Larry Burroughs, the retired former principal of Cheslakees Elementary in Port McNeill, will be hired as acting vice principal for a week to lead the grade 7 trip with a group of parent chaperones. Sweeney and Drew Nielson, principal of A.J. Elliott School in Sointula, will share supervision of the Camp Homewood trip. Parent volunteers will also take part on that field trip, which will include grade 5 students from A.J. Elliott and Port Hardy’s Fort Rupert Elementary School.

“Camp Homewood has been very accommodating so Drew and I can split the week there,” said Sweeney, who noted spring is a particularly difficult time for administrators to be away from their duties for extended periods of time.

The field trips were threatened with postponement after the B.C. Teachers Federation, which includes the Vancouver Island North Teachers Association, voted April 17-19 to withdraw services from extracurricular activities.

That vote, approved by 73 per cent of BCTF members, was the latest salvo in a nearly yearlong action to establish a new collective bargaining agreement with the B.C. Public School Employers’ Association, and was a direct response to the government’s passage of Bill 22, the Education Improvement Act.

When notified the teachers would not be taking part in the overnight field trips, and that funds raised by the students for the trips would be held by School District 85, several Sunset parents reacted angrily.

SD85 officials assured the families the funds would be held for the trips, but those trips could be postponed indefinitely if district staffers were unable to travel during the dates scheduled.

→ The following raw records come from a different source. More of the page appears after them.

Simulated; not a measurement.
{"formula": "LaZnSbO", "space_group": "P4/nmm", "property": "Raman spectrum", "method": {"name": "harmonic modes at Γ, from force constants and Raman tensors by perturbation theory in r²SCAN, with Placzek's formula for a powder's areas at 532 nm and 300 K, off resonance", "program": "The DFT code, with our own scripts for the modes, their symmetries and their areas", "known_error": "In our tests on 40 insulators, half of 110 measured Raman lines were met within 1.4%, and nine in ten within 7%."}, "notes": ["Strongest means of largest area. Widths aren't calculated, and a narrow line may stand taller.", "Only a few kinds of bond are examined in naming a mode's motion, so it may also stretch others.", "The values leave out spin–orbit coupling.", "The remaining notes are on the crystal's structure and ground state.", "With spin–orbit coupling a gap in r²SCAN is usually too narrow, so it needn't be nearer the real one than the gap without."], "caution": "Some of these results are doubtful; see the notes after them.", "structure": {"origin_choice": 2, "cell": {"a": 4.228, "c": 9.602}, "sites": [["La", "2c", 0.25, 0.25, 0.3796], ["Zn", "2a", 0.75, 0.25, 0], ["Sb", "2c", 0.25, 0.25, 0.8226], ["O", "2b", 0.75, 0.25, 0.5]], "relaxed_in": "r²SCAN", "starting_structure": "a calculated one from the Materials Project"}, "values": {"lines_allowed_by_symmetry": 8, "strongest_line_cm-1": null, "strongest_line_percent_of_area": null, "strongest_line_efficiency_1e-9_per_cm_per_sr": null, "total_efficiency_1e-9_per_cm_per_sr": null, "lines": [{"frequency_cm-1": 49, "symmetry": "Eg", "area_percent_of_strongest": null, "kinetic_energy_and_motion": "Sb 69%, Zn 28%"}, {"frequency_cm-1": 120, "symmetry": "Eg", "area_percent_of_strongest": null, "kinetic_energy_and_motion": "La 97%"}, {"frequency_cm-1": 120, "symmetry": "B1g", "area_percent_of_strongest": null, "kinetic_energy_and_motion": "Zn 100%"}, {"frequency_cm-1": 146, "symmetry": "A1g", "area_percent_of_strongest": null, "kinetic_energy_and_motion": "Sb 94%"}, {"frequency_cm-1": 155, "symmetry": "Eg", "area_percent_of_strongest": null, "kinetic_energy_and_motion": "Zn 69%, Sb 30%"}, {"frequency_cm-1": 174, "symmetry": "A1g", "area_percent_of_strongest": null, "kinetic_energy_and_motion": "La 94%"}, {"frequency_cm-1": 291, "symmetry": "B1g", "area_percent_of_strongest": null, "kinetic_energy_and_motion": "O 100%; stretches La–O"}, {"frequency_cm-1": 385, "symmetry": "Eg", "area_percent_of_strongest": null, "kinetic_energy_and_motion": "O 100%; stretches La–O"}], "optical_modes_by_where_symmetry_allows_them": {"Raman": "2A1g + 2B1g + 4Eg", "infrared": "3A2u + 3Eu"}, "mean_electronic_permittivity": null}, "ground_state": {"method": "r²SCAN", "program": "dft", "energy_above_hull_meV_per_atom": 0, "magnetic_order": "none"}, "notes_on_the_results": {"notes": ["In r²SCAN the crystal has almost no gap, so any laser would be in resonance.", "In r²SCAN the least direct gap is only 0.20 eV, under our limit of 0.7 eV, below which a response of third order depends strongly on the gap, and may not be converged. So the lines' areas, the permittivity and any longitudinal frequency are unsettled, and nothing that rests on them counts as a value.", "Its lines under 50 cm⁻¹ aren't counted among the strongest, in the shares or in the efficiencies. They lie close to the laser's own line, and their areas go nearly as the inverse square of an unsure frequency. As calculated, and in percent of the strongest line above 50 cm⁻¹, the area is 657 at 49 cm⁻¹.", "By the unsettled areas, the line of largest area above 50 cm⁻¹, at 146 cm⁻¹ and of symmetry A1g, has an efficiency of 706 × 10⁻⁹ per cm and steradian, and 33% of the area of all the lines above 50 cm⁻¹. Together, they have 2114 × 10⁻⁹ per cm and steradian.", "The line at 291 cm⁻¹ is 81% as strong as the strongest, so a small error could make them change places.", "In the vibration at 146 cm⁻¹, with the largest move of an atom taken as 0.1 Å, the first-order changes of length include +0.06 Å for Zn–Sb (2.71 Å long) and −0.12 to −0.04 Å for La–Sb (3.56 to 4.25 Å long, and changing most at 4.25).", "With a least direct gap of only 0.20 eV in r²SCAN, the Raman strengths are rough, and in our test a gap of 1.2 eV gave ZnO the wrong strongest line. They grow fast as a gap narrows, so any error in the gap shows in them, and a laser of 2.33 eV that is near the real gap, or above it, gives other strengths, by resonance.", "A separate calculation of its harmonic spectrum, by frozen waves, found no imaginary mode at its own wavevectors.", "The remaining notes are on the crystal's structure and ground state.", "In r²SCAN, a gap as narrow as this crystal's is often half the real one, or less."]}, "run_times": {"this_property": ["r²SCAN DFPT Γ-point phonons with their ground state, 2 runs (8 atoms): 42 s (256 k-points) and 70 s (864 k-points) on 16 vCPUs (AMD EPYC).", "r²SCAN DFPT Raman tensors and χ⁽²⁾ with their ground state (8 atoms, 108 k-points, 605-point k-mesh for the density and further k-points of its own for the field's response): 9.8 min on 16 vCPUs (AMD EPYC).", "Together these used 3.1 vCPU-hours."]}}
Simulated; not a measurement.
{"formula": "Zr3O3N2", "space_group": "Cmcm", "property": "point defect", "of": {"defect": "S on N's site"}, "method": {"name": "DD-RSH-CAM supercell at one k-point, with the atoms held where r²SCAN left them after a search in PBEsol, and corrected for its size", "program": "VASP 6.6.1, with our DFT code for the band gap and the permittivities, and pydefect 0.10.1 for the correction", "known_error": "Seventeen donors' levels were 0.19 eV from measured ones on average, but the six deeper than 0.1 eV were 0.4 off and the worst 1.7."}, "notes": ["Charges from +1 to −3 were calculated, in a supercell of 80 atoms whose images lie 10.6 Å apart. There, at one mean-value k-point, away from Γ, VASP relaxed 20 defect structures with PBEsol, and then, with r²SCAN, the best at each charge that the defect held. A relaxation stops, often at its first step in the second functional, once it is predicted to gain under 4 meV more in the first or 8 meV in the second, and that gain is counted. One that runs out of steps may have up to 50 meV left. The size correction (after Kumagai and Oba) uses a static permittivity of 13 to 25 by axis.", "VASP then ran DD-RSH-CAM on six of the defect's structures and on the perfect cell, with the atoms held. Those are the states that were stable in r²SCAN or might become so, and the hybrid hasn't tested any other charge. The valence-band top is the perfect cell's highest level, moved by r²SCAN's step from its k-point to the true top, and the gap of 4.8 eV is DD-RSH-CAM's by our DFT code. DD-RSH-CAM's share of exact exchange falls from 100% at short range to 19% at long range, which is the inverse of the crystal's electronic permittivity, and is half way between at 0.4 Å. Where a band edge is made of d levels whose shell isn't full, DD-RSH-CAM's gap can be far too wide: by 1 to 3 eV in the monoxides from MnO to NiO (Liu et al., 2020, J. Phys.: Condens. Matter 32, 015502). In our tests it is 0.7 eV too wide in TiO₂, whose shell is empty, and in LiCoO₂, whose cobalt has no moment, it is 6.5 eV where HSE06 gives 4.2.", "Each charge's spin was chosen at a k-point that splits degenerate levels, and in PBEsol unless another came close there, so a higher one may be the true one. Only the nearest neighbours are listed, so longer bonds may be left out.", "The remaining notes are on the crystal's structure and ground state.", "The gap in r²SCAN is typically 20 to 30% too narrow, by our tests."], "caution": "Some of these results are doubtful; see the notes after them.", "structure": {"cell": {"a": 4.048, "b": 10.643, "c": 10.646}, "sites": [["Zr", "4c", 0, 0.1909, 0.25], ["Zr", "8f", 0, 0.1434, 0.5577], ["O", "4c", 0, 0.753, 0.25], ["O", "8f", 0, 0.0436, 0.1156], ["N", "8f", 0, 0.2987, 0.0789]], "relaxed_in": "r²SCAN", "starting_structure": "a calculated one from the Materials Project"}, "values": {"host_band_gap_eV": 4.81, "stable_charges": [1, -1, -3], "transition_levels": [{"charges": "+1/-1", "above_valence_band_eV": 4.19, "below_conduction_band_eV": 0.62}, {"charges": "-1/-3", "above_valence_band_eV": 4.24, "below_conduction_band_eV": 0.57}]}, "ground_state": {"method": "r²SCAN", "program": "our DFT code", "energy_above_hull_meV_per_atom": 7, "magnetic_order": "none"}, "notes_on_the_results": {"notes": ["As the Fermi level rises through the gap, the defect's charge goes from +1 to −1, then −3. (+1/−1) lies 4.19 eV above the valence-band top and 0.62 eV below the conduction-band bottom. It takes more than one electron at once (negative U), and there the charge 0 lies 0.18 eV higher. (−1/−3) lies 4.24 eV above the valence-band top and 0.57 eV below the conduction-band bottom. It takes more than one electron at once (negative U), and there the charge −2 lies 0.38 eV higher.", "Counting from the valence-band top, the study from r²SCAN's energies, in HSE06's gap of 4.1 eV, has (+1/−1) at 3.51 eV; (−1/−3) at 3.65 eV. That puts (+1/−1) 0.57 eV and (−1/−3) 0.43 eV below HSE06's conduction-band bottom.", "At a charge of +1, it has 4 Zr at 2.41 to 2.75 Å and 2 O at 2.92 Å, where N had 4 Zr at 2.13 to 2.20 Å and 2 O at 2.77 Å, and lies 0.6 Å off the site. At a charge of −1, with two unpaired electrons and 80% of the atoms' spin on four Zr, it has 3 Zr at 2.52 to 2.66 Å and 4 O at 2.88 to 3.05 Å, where N had 4 Zr at 2.13 to 2.20 Å and 2 O at 2.77 Å (of which 1 Zr is now 3.97 Å away), and lies 1.7 Å off the site. At a charge of −3, it has 3 Zr at 2.57 to 2.70 Å and 2 O at 2.86 Å, where N had 4 Zr at 2.13 to 2.20 Å (of which 1 Zr is now 4.07 Å away), and lies 1.9 Å off the site.", "Another form of this crystal is 4 meV per atom lower, so this one may be unstable to a distortion that this supercell can't hold."]}, "run_times": {"this_property": ["Our DFT code, r²SCAN DFPT permittivity and Born charges with their ground state (16 atoms, 48 k-points, further k-points of its own for the field's response): 24 s on 16 vCPUs (AMD EPYC).", "Our DFT code, RPA@r²SCAN dielectric matrix at one q-point with its ground state (16 atoms, 3 k-points, 957 empty bands, 150 eV screening cutoff): 25 s on 16 vCPUs (Intel Xeon).", "Our DFT code, DD-RSH-CAM single point (16 atoms, 24 k-points): 26 s on 16 vCPUs (AMD EPYC).", "Our DFT code, DD-RSH-CAM's screened stand-in single point with band energies (16 atoms, 24 k-points, bands at 2 k-points): 53 s on 16 vCPUs (Intel Xeon).", "Our DFT code, r²SCAN single point (16 atoms, 48 k-points): 5 s on 4 vCPUs (AMD EPYC 9R45).", "Our DFT code, HSE06 single point with band energies (16 atoms, 24 k-points, bands at 2 k-points): 43 s on 16 vCPUs (Intel Xeon).", "Our DFT code, r²SCAN single point with band energies (16 atoms, 96 k-points, bands at 4 k-points): 10 s on 4 vCPUs (AMD EPYC 9R45).", "Our DFT code, r²SCAN DFPT Γ-point phonons, permittivity and Born charges with their ground state (16 atoms, 48 k-points, further k-points of its own for the field's response): 45 s on 16 vCPUs (AMD EPYC).", "pydefect, finite-size charge corrections, 33 runs: 2 to 5 s each on 4 vCPUs, summing to 85 s.", "Its runs, timed or not, include those on the perfect crystal, and the semilocal search for the defect's structures."]}}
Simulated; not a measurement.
{"formula": "Ta2Ir2GaSb", "space_group": "I-42d", "property": "phonon spectrum", "method": {"name": "harmonic phonons by finite displacements in r²SCAN", "program": "The DFT code for the forces and phonopy 4.13 for the interpolation, with our own scripts for the force constants and sums", "known_error": "In our tests of r²SCAN on insulators without moments, the highest optical frequency at Γ, without any longitudinal shift, was typically 1.3% from the measured one (91 crystals) and the entropy at 298 K 1.2% (62), with nine in ten within about 6 and 4%, but one soft polar mode was 30% too low."}, "notes": ["The force constants are from frozen waves at 4 distinct wavevectors, on a superlattice that is at least 12 Å across.", "The LO–TO splitting is from Born charges and ε∞ found by perturbation theory with r²SCAN.", "The optical frequencies at Γ are without the shift of the longitudinal modes.", "The sums over the modes are given whether or not the crystal survives to each temperature, and leave out anharmonicity and thermal expansion.", "An instability between the calculated wavevectors could be missed, as could a weak one to a uniform strain.", "The Debye temperature is that of a Debye spectrum with the same mean frequency, and can lie far from the usual one, which rests on the sound waves.", "The dispersion's lines are in the reciprocal axes of the conventional cell, and run from Γ up to the wave that doubles the primitive cell. A point with * is interpolated, which is least sure for the lowest branches, and can make a real mode imaginary. At ζ = 0 the longitudinal modes have their shift for that direction.", "Wavevectors q are in the reciprocal axes of the conventional cell.", "The values leave out spin–orbit coupling.", "The remaining notes are on the crystal's structure and ground state.", "In an intermetallic compound, boride, carbide or silicide of a transition metal, the gap in r²SCAN can be too wide as well as too narrow."], "values": {"has_imaginary_modes": false, "highest_frequency_cm-1": 236, "optical_frequencies_at_gamma_cm-1": [110, 110, 115, 115, 119, 127, 127, 130, 130, 142, 143, 143, 148, 148, 150, 158, 163, 167, 168, 168, 190, 195, 195, 196, 204, 204, 205, 211, 216, 219, 219, 225, 225], "highest_longitudinal_frequency_at_gamma_cm-1": 236, "frequencies_at_zone_boundary_cm-1": {"q = (0, 0, 1)": [68, 68, 69, 69, 112, 112, 117, 117, 120, 120, 122, 122, 138, 138, 138, 138, 158, 158, 167, 167, 168, 168, 187, 187, 193, 193, 199, 199, 211, 211, 218, 218, 219, 219, 234, 234], "q = (1/2, 0, 1/2)": [69, 71, 77, 80, 103, 105, 117, 118, 124, 125, 128, 138, 146, 147, 150, 151, 154, 159, 161, 163, 168, 175, 176, 178, 190, 197, 199, 199, 203, 210, 213, 213, 219, 223, 227, 230], "q = (1/2, 1/2, 0)": [83, 83, 90, 90, 91, 91, 99, 99, 140, 140, 147, 147, 149, 149, 158, 158, 160, 160, 167, 167, 175, 175, 183, 183, 194, 194, 196, 196, 203, 203, 208, 208, 210, 210, 220, 220]}, "dispersion_cm-1": {"(ζ, 0, 0)": {"ζ = 0": [0, 0, 0, 110, 111, 115, 115, 119, 127, 127, 130, 130, 142, 143, 143, 147, 148, 150, 158, 163, 167, 168, 172, 190, 195, 196, 201, 204, 205, 211, 216, 218, 219, 222, 225, 236], "ζ = 1/2*": [68, 70, 84, 85, 97, 98, 113, 114, 123, 133, 136, 144, 144, 146, 148, 150, 154, 154, 160, 163, 166, 171, 182, 184, 190, 195, 197, 202, 203, 205, 213, 214, 218, 224, 224, 234], "ζ = 1": [68, 68, 69, 69, 112, 112, 117, 117, 120, 120, 122, 122, 138, 138, 138, 138, 158, 158, 167, 167, 168, 168, 187, 187, 193, 193, 199, 199, 211, 211, 218, 218, 219, 219, 234, 234]}, "(ζ, ζ, 0)": {"ζ = 0": [0, 0, 0, 110, 111, 115, 115, 119, 127, 127, 130, 130, 142, 143, 143, 147, 148, 150, 158, 163, 167, 168, 172, 190, 195, 196, 201, 204, 205, 211, 216, 218, 219, 222, 225, 236], "ζ = 1/4*": [42, 50, 89, 99, 100, 107, 108, 114, 126, 127, 136, 138, 140, 141, 150, 151, 158, 159, 166, 167, 169, 172, 177, 182, 194, 194, 197, 202, 204, 206, 214, 216, 218, 218, 222, 230], "ζ = 1/2": [83, 83, 90, 90, 91, 91, 99, 99, 140, 140, 147, 147, 149, 149, 158, 158, 160, 160, 167, 167, 175, 175, 183, 183, 194, 194, 196, 196, 203, 203, 208, 208, 210, 210, 220, 220]}, "(0, 0, ζ)": {"ζ = 0": [0, 0, 0, 110, 110, 115, 115, 119, 127, 127, 130, 130, 142, 143, 143, 147, 148, 150, 158, 163, 168, 168, 175, 190, 195, 195, 203, 204, 204, 205, 216, 219, 219, 225, 225, 235], "ζ = 1/2*": [35, 35, 62, 97, 97, 116, 116, 117, 122, 122, 127, 135, 135, 138, 144, 145, 155, 155, 163, 170, 170, 170, 175, 181, 193, 193, 202, 202, 208, 209, 218, 218, 223, 223, 226, 235], "ζ = 1": [68, 68, 69, 69, 112, 112, 117, 117, 120, 120, 122, 122, 138, 138, 138, 138, 158, 158, 167, 167, 168, 168, 187, 187, 193, 193, 199, 199, 211, 211, 218, 218, 219, 219, 234, 234]}}, "density_of_states": {"bin_width_cm-1": 20, "percent_of_modes": [0, 1, 2, 4, 8, 9, 9, 17, 15, 11, 18, 7]}, "mean_frequency_cm-1": 158, "mean_frequency_by_element_cm-1": {"Ta": 150, "Ir": 149, "Ga": 177, "Sb": 174}, "debye_temperature_of_the_mean_frequency_K": 304, "widest_gap_cm-1": 0, "zero_point_energy_meV_per_atom": 29.4, "vibrational_free_energy_meV_per_atom": {"50 K": 29, "100 K": 26, "200 K": 7, "298 K": -23, "600 K": -158, "1000 K": -396}, "vibrational_entropy_J_per_K_mol_atoms": {"50 K": 2.8, "100 K": 10.8, "200 K": 24.5, "298 K": 33.7, "600 K": 50.7, "1000 K": 63.3}, "isochoric_heat_capacity_J_per_K_mol_atoms": {"50 K": 6.7, "100 K": 16.4, "200 K": 22.3, "298 K": 23.7, "600 K": 24.6, "1000 K": 24.8}, "isochoric_specific_heat_at_298_K_J_per_g_K": 0.151, "mean_on_site_force_constant_N_per_m": {"Ta": 260, "Ir": 280, "Ga": 134, "Sb": 235}, "rms_displacement_along_one_axis_at_298_K_Å": {"Ta": 0.054, "Ir": 0.055, "Ga": 0.069, "Sb": 0.059}, "rms_displacement_along_one_axis_at_0_K_Å": {"Ta": 0.027, "Ir": 0.026, "Ga": 0.038, "Sb": 0.03}, "rms_displacement_by_axis_at_298_K_Å": {"Ta": {"c": 0.054, "perpendicular to c": 0.054}, "Ir": {"c": 0.055, "perpendicular to c": 0.055}, "Ga": {"c": 0.067, "perpendicular to c": 0.07}, "Sb": {"c": 0.059, "perpendicular to c": 0.058}}}, "structure": {"cell": {"a": 6.103, "c": 12.18}, "sites": [["Ta", "8c", 0, 0, 0.2446], ["Ir", "8d", 0.247, 0.25, 0.125], ["Ga", "4a", 0, 0, 0], ["Sb", "4b", 0, 0, 0.5]], "relaxed_in": "r²SCAN", "starting_structure": "a calculated one from the Open Quantum Materials Database"}, "ground_state": {"method": "r²SCAN", "program": "dft", "energy_above_hull_meV_per_atom": 0, "magnetic_order": "none"}, "notes_on_the_results": {"notes": ["The zone's boundary is listed only where a wave doubles the cell. The softest mode there has 43% of its kinetic energy on Ir, 35% on Ta and 13% on Sb, and moves the atoms mostly perpendicular to c.", "The spectrum has no gap wider than 6 cm⁻¹."]}, "run_times": {"this_property": ["r²SCAN single point (12 atoms, 256 k-points): 33 s on 4 vCPUs (AMD EPYC).", "r²SCAN single point, 45 runs: from 15 s (12 atoms, 256 k-points) to 81 s (24 atoms, 128 k-points) on 16 vCPUs (AMD EPYC), summing to 43 min.", "r²SCAN DFPT permittivity and Born charges with their ground state (12 atoms, 5×5×5 k-mesh, further k-points of its own for the field's response): 32 s on 16 vCPUs (AMD EPYC).", "phonopy, phonon spectrum and thermal properties from given force constants (12 atoms): 4 s on 4 vCPUs (AMD EPYC).", "phonopy, phonon density of states from given force constants (12 atoms): 3 s on 4 vCPUs (AMD EPYC).", "phonopy, phonon dispersion from given force constants (12 atoms): 2 s on 4 vCPUs (AMD EPYC).", "Together these used 12 vCPU-hours."]}}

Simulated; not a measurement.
{"formula": "La2HfO5", "space_group": "Pnma", "property": "Seebeck coefficient against doping and temperature", "of": {"carriers": "electrons"}, "method": {"name": "Boltzmann equation at a constant relaxation time, on r²SCAN's bands with spin–orbit coupling", "program": "The DFT code and BoltzTraP2 26.3.1", "known_error": "In our only tests with gaps over 1 eV in r²SCAN, on three oxides and TiCoSb, whose gaps reach 2.2 eV, it fell short of all 14 measured coefficients, typically by a third."}, "notes": ["BoltzTraP2 interpolated the bands from 49 k-points that symmetry leaves distinct, and misses further points near the edges by about 4 meV.", "Each mass is that of one parabolic band with as many electrons and the same conductivity or Seebeck coefficient.", "The values without an axis are for grains of all orientations side by side.", "While one sign of carrier conducts, the coefficient depends on how the relaxation time changes with energy, and not on its length. The second set of values has scattering in proportion to the density of states, which in doped crystals missed measurements by more, nearly always falling short, and sometimes had the wrong sign.", "Doping only moves the Fermi level in the static crystal's bands, which is crude at 10²¹ per cm³. Phonon drag and polarons are left out, and whether the crystal can be so doped or so heated isn't calculated.", "The remaining notes are on the crystal's structure and ground state.", "The gap in r²SCAN is typically 20 to 30% too narrow, by our tests."], "caution": "Some of these results are doubtful; see the notes after them.", "structure": {"cell": {"a": 11.179, "b": 3.945, "c": 11.897}, "sites": [["La", "4c", 0.1101, 0.25, 0.2212], ["La", "4c", 0.1324, 0.25, 0.5629], ["Hf", "4c", 0.179, 0.25, 0.8821], ["O", "4c", 0.0118, 0.25, 0.8403], ["O", "4c", 0.2304, 0.25, 0.046], ["O", "4c", 0.2642, 0.25, 0.3857], ["O", "4c", 0.2632, 0.25, 0.7327], ["O", "4c", 0.4966, 0.25, 0.1023]], "relaxed_in": "r²SCAN", "starting_structure": "a calculated one from the Materials Project"}, "values": {"net_doping_per_cm3": [1e+18, 1e+19, 1e+20, 1e+21], "seebeck_coefficient_microvolt_per_K": {"300 K": [-426, -234, -91, -70], "600 K": [-567, -373, -204, -104], "900 K": [-673, -476, -287, -135]}, "seebeck_coefficient_with_scattering_by_density_of_states_microvolt_per_K": {"300 K": [-370, -183, -44, 89], "600 K": [-486, -291, -114, 29], "900 K": [-576, -379, -188, -17]}, "seebeck_coefficient_by_axis_microvolt_per_K": {"a": {"300 K": [-423, -231, -82, -33], "600 K": [-547, -352, -177, -65], "900 K": [-642, -445, -255, -100]}, "b": {"300 K": [-429, -238, -99, -102], "600 K": [-591, -396, -232, -132], "900 K": [-702, -505, -316, -158]}, "c": {"300 K": [-426, -234, -90, -52], "600 K": [-561, -366, -195, -91], "900 K": [-662, -465, -276, -123]}}, "conductivity_over_relaxation_time_1e18_per_ohm_m_s": {"300 K": [0.045, 0.44, 3.8, 14], "600 K": [0.028, 0.27, 2.3, 11], "900 K": [0.014, 0.14, 1.3, 8.3]}, "conductivity_over_relaxation_time_by_axis_1e18_per_ohm_m_s": {"a": {"300 K": [0.043, 0.42, 3.4, 9.3], "600 K": [0.024, 0.24, 1.9, 7.0], "900 K": [0.011, 0.11, 0.98, 5.2]}, "b": {"300 K": [0.044, 0.43, 3.8, 19], "600 K": [0.029, 0.29, 2.5, 15], "900 K": [0.017, 0.17, 1.6, 12]}, "c": {"300 K": [0.049, 0.48, 4.2, 13], "600 K": [0.03, 0.29, 2.4, 10], "900 K": [0.015, 0.15, 1.3, 7.9]}}, "fermi_level_above_the_conduction_band_bottom_eV": {"300 K": [-0.06, 0.0, 0.11, 0.24], "600 K": [-0.21, -0.08, 0.05, 0.2], "900 K": [-0.41, -0.23, -0.05, 0.15]}, "conductivity_mass_in_electron_masses": {"300 K": [0.63, 0.63, 0.74, 2.0], "600 K": [1.0, 1.0, 1.2, 2.6], "900 K": [2.0, 2.0, 2.2, 3.4]}, "seebeck_mass_in_electron_masses": {"300 K": [0.59, 0.6, 0.69, 2.4], "600 K": [0.89, 0.9, 1.1, 1.9], "900 K": [1.3, 1.3, 1.4, 1.8]}, "highest_power_factor_over_relaxation_time_1e10_W_per_m_K2_s": {"300 K": 7.0, "600 K": 12, "900 K": 16}, "doping_at_that_power_factor_per_cm3": {"300 K": 1e+21, "600 K": 7e+20, "900 K": 6e+20}, "seebeck_coefficient_at_that_power_factor_microvolt_per_K": {"300 K": -70, "600 K": -120, "900 K": -165}, "with_a_coefficient_of_at_least_100_microvolt_per_K": {"highest_power_factor_over_relaxation_time_1e10_W_per_m_K2_s": {"300 K": 3.1}, "doping_at_that_power_factor_per_cm3": {"300 K": 8e+19}, "seebeck_coefficient_at_that_power_factor_microvolt_per_K": {"300 K": -101}}, "gap_of_these_bands_eV": 4.58}, "ground_state": {"method": "r²SCAN", "program": "dft", "energy_above_hull_meV_per_atom": 30, "magnetic_order": "none"}, "notes_on_the_results": {"notes": ["The bands have a gap of 4.58 eV, against a gap of 4.59 eV without spin–orbit coupling. r²SCAN puts empty f bands too low and filled ones too high, so these results would be unreliable if the narrow f bands of La lay near a band edge, which this calculation doesn't tell.", "Within 0.3 eV of their bottom, the conduction bands have minima at Γ (one valley), at a point near k = (0.5, 0.36, 0) (2 valleys, 0.24 eV higher) and at a point near k = (0.36, 0.37, 0) (2 valleys, 0.24 eV higher). Here k is in the reciprocal axes of the conventional cell. Valleys with a barrier of under 15 meV between them count as one.", "The highest power factor is sought among the dopings of 10¹⁷ to 10²¹ per cm³ that give the coefficient the carriers' own sign, and leave the Fermi level within 0.5 eV of the gap. At 300 K it is still rising at one of those limits. At 300 K its coefficient is under 100 μV/K in size, so the carriers' own conduction of heat would leave a poor thermoelectric."]}, "run_times": {"this_property": ["r²SCAN+SOC single point with band energies, 3 runs (32 atoms, 20 k-points): from 30 s (bands at 4 k-points) to 1.8 min (bands at 53 k-points) on 16 vCPUs (AMD EPYC), summing to 3.3 min.", "BoltzTraP2, band interpolation and Boltzmann transport (32 atoms, 40 bands, 49 irreducible k-points): 6 s on 4 vCPUs (Intel Xeon).", "BoltzTraP2, band interpolation and search for valleys (32 atoms, 40 bands, 49 irreducible k-points): 2 s on 4 vCPUs (Intel Xeon).", "Together these used 53 vCPU-minutes."]}}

Sweeney sent a letter home Tuesday with students in the affected classes, inviting families to a meeting that evening to discuss alternatives to the field trips. About two dozen parents attended and offered suggestions, comments and criticism.

Parents offered to work on and draw up a plan for the overnight trips, but Sweeney set some ground rules.

“My comfort-level includes a teacher,” she said, hoping someone holding a teacher’s certification could be involved in the trip. Many parents liked this idea.

“There’s this bond of trust between the kids and the teachers,” said Penny Mills, pointing out that students would be in a new environment with possible strangers. Other parents disagreed, and said the bond of trust had been broken.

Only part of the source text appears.